The board debated the motion at a time when Southold is in talks with various civic groups and residents regarding an ongoing zoning update, which is meant to help implement 13 townwide goals — ranging from land preservation to affordable housing development — put forth in its Comprehensive Plan.
Consultant groups ZoneCo LLC and Hardesty & Hanover are taking stock of allowable land uses outlined in each of the town’s 19 current zoning districts. They will then suggest updates to the town’s zoning code, which hasn’t been substantially overhauled since 1989.
Once the review is completed, according to Supervisor Al Krupski, the town will consider whether “hotels are appropriate in all those zoning districts, and at what intensity.” Southold officials can then reassess where hotels should be permitted, the allowable number of rooms per acre of land and whether there should be a cap on the size of any given hotel. A moratorium will permit the town to stop accepting new hotel applications until the zoning code is updated. Such a pause could enable officials to more effectively address community concerns about hotels, ranging from traffic to community character to water quality.
“It’s a matter of natural resources — water availability, septic flow — the impact to the roads and the impact to the community,” Mr. Krupski said, adding that the zoning update would take “about a year” to complete.
“I don’t know if there’s any proposed changes having to do with hotels yet,” Mr. Krupski said of the consultants’ review now in progress. “[A moratorium] has to be done in context of the zoning update.”
There are currently multiple applications for hotel development and expansion before the town. Plans for the new two-story Mattituck Hotel at the former Capital One building on Main Road, owned by the Cardinale family, call for 121 rooms, a 275-seat restaurant, a 300-seat catering facility and indoor and outdoor pools. Alexander Perros, an owner of the recently renovated Silver Sands hotel in Greenport, has submitted an application to transform an existing accessory boathouse on the property into a restaurant.
When asked whether these pending applications would be halted under a moratorium, Mr. Krupski said, “There’s no answer to that yet.
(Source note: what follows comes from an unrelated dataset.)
Formula & System & Functional & Remark & Ea for desorption of the gaseous product (Arrhenius, 250 °C) [eV] & log10 of the pre-exponential of the product desorption step in s⁻¹ at 250 °C & Base-10 logarithm of the product desorption rate constant in s⁻¹ at 250 °C \\
\hline
amorphous SiO2 with 4.1 OH per nm² & reaction O-H* + SnCl4 → O-SnCl3* + HCl, 1.45 nm² cell, gas at 10 Pa & transition-state theory on r2SCAN+rVV10 & not checked against measurements; one patch of a glass that a learned potential made; the slab has a lower form & 0.29 & 15.2 & 12.5 \\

It depends on how [the moratorium bill] is written.”
Planning department head Heather Lanza said Tuesday that the town is currently aware of four more new hotel proposals that are in the concept or pre-submission phase. Because no formal applications have yet been submitted, any of those proposals would be halted under a moratorium.
Among those pending projects is a boutique hotel at Peconic Bay Vineyards on Main Road in Cutchogue, one of scores of area properties owned by the Soloviev Group. In 2021, the Solovievs announced their intent to construct a 40-room resort with a spa and retail operations on the 53-acre property.
The town would have to seek approval from the Suffolk County Planning Commission to enact a hotel moratorium. Should the planning commission deny this request, the Southold Town Board could override that decision with votes from five of its six members.
A hotel development and expansion moratorium in Southold Town would not impact the Village of Greenport.
During last week’s nearly 40-minute discussion, the board also weighed the option of a broader moratorium to temporarily halt all commercial development, not just hotels, and the question of whether a moratorium of any kind would prove a worthwhile endeavor.
“Because we have a bunch of [hotel] applications or a lot of talk about [hotels], are we just reacting to this?” board member Jill Doherty asked. . “And what’s going to be the next thing that comes up? Moratoriums take time, paperwork … It’s going to take time away from the attorney’s office, from [the planning department] to prepare the application for the moratorium. We need to weigh that out … We can’t solve all the problems by throwing moratoriums at them.”
Town attorney Paul DeChance confirmed that his office has already drafted language for a potential hotel moratorium, which he said the Town Board will likely discuss during its next work session on March 26.